**The task:**
Produce the tally of lines in the material below that hold "Answer", without anything else.
Segment Start: Records for processing
{"compound": "B₃P₂N", "space_group": "P3m1, No. 156", "method": "HSEsol", "computed lowest direct band-gap energy E_dir [eV]": 1.932}
{"compound": "Pb₃Sn₂S₂Se₃", "space_group": "R3m, No. 160", "method": "r²SCAN", "computed lowest direct band-gap energy E_dir [eV]": 0.206}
Computed values

[DFT (r2SCAN)] Co1 Fe3 in P4/mmm, No. 123: net magnetic moment = 2.5 μB/atom; vs expt.: Co1 Fe3 (phase not stated): saturation moment per atom 2.5 μB (approximate peak value of Fe-Co alloys near this composition)
[DFT (r2SCAN)] Cu1 S10 Ti5 in P-1, No. 2: net magnetic moment = 0.0 μB/atom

First-principles data

We ran r2SCAN+rVV10 on Fe2Co3Mn (space group P4mm) and found that its calculated E_gap is 0.00 eV.

We ran rev-vdW-DF2 on Ag3Pd (space group Pm-3m) and found that its calculated E_gap is 0.00 eV.

We ran LDA+SOC on Ta4CP2N (space group P-3m1) and found that its calculated E_gap is 0.00 eV.

When Au3Al (space group P6_3/mmc) is calculated with LDA, the calculated E_gap is 0.00 eV.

Task: estimate the PET-OMat-S (machine-learned potential) result for AgCuAu3Sn3 in P3m1 (+1.5% biaxial strain in the (10-10) plane).
Answer: volume 22.1 Å³/atom

Task: estimate the r2SCAN+D3(BJ) result for TiCl2 in Fmm2 ((010) plane strained biaxially by +1%).
Answer: volume 19.5 Å³/atom

Task: estimate the SevenNet-l3i5 (machine-learned potential) result for PtPd3Ga4 in R3.
Answer: volume 15.3 Å³/atom

Task: estimate the rev-vdW-DF2 result for IrTeBr in P3m1.
Answer: volume 25.5 Å³/atom

Q: What does DFT (r2SCAN) give for CdS in P3m1?
A: The volume is 25.4 Å³/atom.
As measured, CdS (F-43m) has a volume of 24.81 Å³/atom (diffraction).

Q: What does DFT (PBEsol) give for BaBiCuTe3 in Cmcm?
A: The volume is 30.7 Å³/atom.

Task: estimate the r2SCAN+rVV10 result for MnGeO2 in Cmc21 ((010) plane strained biaxially by +1%).
Answer: volume 13.4 Å³/atom

Task: estimate the HSE06+D3(BJ) result for ordered HfS1.5Te0.5 in P3m1.
Answer: volume 22.9 Å³/atom

Q: What does CHGNet 0.3.0+D3(BJ) (machine-learned potential) give for Zn4AlGaO7 in P63/mmc (-1.5% biaxial strain in the (0001) plane)?
A: The volume is 11.0 Å³/atom.

Task: estimate the GFN1-xTB (tight binding) result for WSSe in P3m1 (P3m1 chemical order, 33% hetero-pairs) (remark: doubtful: it relaxed to a cell whose proportions differ from the given one's by over 8%).
Answer: volume 17.7 Å³/atom

Q: What does rev-vdW-DF2 give for MnTe2 in R-3m (-2.4% biaxial strain in the (0001) plane)?
A: The volume is 24.9 Å³/atom.
In the lab, unstrained MnTe2 (Pa-3) shows a volume of 27.89 Å³/atom (diffraction).

Task: estimate the HSE12s result for Heusler ScPt2Al.
Answer: volume 16.0 Å³/atom

Q: What does DFT (r2SCAN) give for Mg2PbCl6 in P-31m?
A: The volume is 25.1 Å³/atom.

Q: What does rVV10 give for AlGa3Sn4S4 in Pm (external pressure of 1.5 GPa) (remark: doubtful: the cells may differ in a second way, such as a distortion that only some of them made, so their differences needn't come from the stated change)?
A: The volume is 24.5 Å³/atom.

Task: estimate the DFT (r2SCAN) result for epsilon-Ti2N ((110) plane strained biaxially by +1.2%).
Answer: volume 12.6 Å³/atom
In experiments on unstrained Ti2N (P42/mnm), the volume is 12.37 Å³/atom (diffraction).

Q: What does r2SCAN+D3(BJ) give for C5H5N3O in P-1 (external pressure of 4 GPa)?
A: The volume is 7.9 Å³/atom.
In experiments on C5H5N3O (P-1) at ambient pressure, the volume is 9.62 Å³/atom (122 K, diffraction).

Q: What does DFT (r2SCAN) give for Ca4Bi2O in I4/mmm ((100) plane strained biaxially by +3%)?
A: The volume is 27.8 Å³/atom.

Q: What does DFT (PBEsol) give for C3Si in Pmma?
A: The volume is 8.0 Å³/atom.

Task: estimate the DFT (r2SCAN) result for Hg3BeSTe3 in R3m.
Answer: volume 29.8 Å³/atom

Task: estimate the DFT (PBEsol) result for orthorhombic SrSnO3 in Pnma.
Answer: volume 13.2 Å³/atom
When it is measured, the volume is 13.07 Å³/atom (diffraction).

Task: estimate the PET-MAD-S 1.6 (machine-learned potential) result for Sc2InS in R-3m (-3% uniaxial strain parallel to [1-100]).
Answer: volume 20.6 Å³/atom

Q: What does SevenNet-0 (machine-learned potential) give for ZnMoN2 in P-6m2?
A: The volume is 10.7 Å³/atom.

Q: What does DFT (PBEsol) give for RuRhCo in P3m1?
A: The volume is 12.6 Å³/atom.

Q: What does PET-MAD-S 1.6 (machine-learned potential) give for NbV7B8 in C2 ((001) plane strained biaxially by +3%)?
A: The volume is 9.8 Å³/atom.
Segment End: Records for processing
**Exercise solution:**
12